Thursday, July 5, 2012

Happy Interdependence Day!!

Yesterday was the birthday celebration of our country. What a privilege to have the freedoms and blessings we have! As I thought about this as being “Independence Day”, I kept thinking there is no such thing as “independence”!!

To me, independence suggests that we are on our own, or as a 2-year-old would say, “I can do it myself!” The dictionary states that it is a state of being self-governing. I can go with the dictionary’s definition. However, being self-governing doesn’t mean we go it alone.

What I often experience in our society is not so much a perception of being self-governing, but more of an attitude that we in our country can go it alone. We, as human beings, are not meant to live in a vacuum, to live without community. When we gained our freedom from the British government of old, it wasn’t breaking relationship with them. It was changing what our relationship looked like…from being controlled to becoming mutual governing bodies.

I am reminded how many a teenager feels that when they leave home they will be “free” to be on their own. What they don’t recognize at that point is that “freedom” comes with responsibility and working with others in a responsible manner.

When we interact with each other with respect, being who we are intended to be and allowing others to do the same, we can learn from each other, share in resources and be more, both individually as well as together. This is what is meant by that old adage that states, “The whole is greater then the sum of its parts”.

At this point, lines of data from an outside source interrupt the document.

Calculated properties

Formula  Space group  System  Method  Result
Ni6YKO8  R-3  -  DFT (r2SCAN)  net magnetization 0.00 μB/atom
La4O3  I4/mmm  -  MN15-L  N(E) within ~0.2 eV of EF 0.624 states/eV per atom
CuAu3  I4/mmm  -  DFT (r2SCAN)  crystal density 16.82 g/cm3; mean distance to the closest neighbouring atom 2.828 Å; unit-cell parameter a 3.999 Å; c-axis length 8.081 Å; minimum distance from Au to any other atom 2.828 Å
double perovskite TaLa2NaO6  -  -  PET-OMat-S (machine-learned potential)  volume 14.3 Å3/atom
Sn3Ag2Ni2  Amm2  -  vdW-DF2  volume 22.5 Å3/atom
C2Cl4N3P  Cmcm  (001) biaxial strain, ε = +1%  HSE06+D3  volume 20.9 Å3/atom
PdCo4  I4/mmm  (100) biaxial strain, ε = -0.75%  MEAM (force field)  volume 11.7 Å3/atom
C8H4N2S2  P2_1/c  -  evGW0@PBEsol  calculated direct band gap 5.191 eV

So, when we celebrate the birthday of our country, I am wanting to say “Happy Interdependence Day!!” It doesn’t have the same ring as the other, but I believe it is more true to what makes a great nation, community, family, world…..any system that is healthy and strong!

1 comment:

  1. You're absolutely right, Martha. Jesus wants us to treat others as we would have them treat us. We're all in this life together. There's nobody who doesn't need help and nobody should think themselves exempt from the responsibility to give help where they can.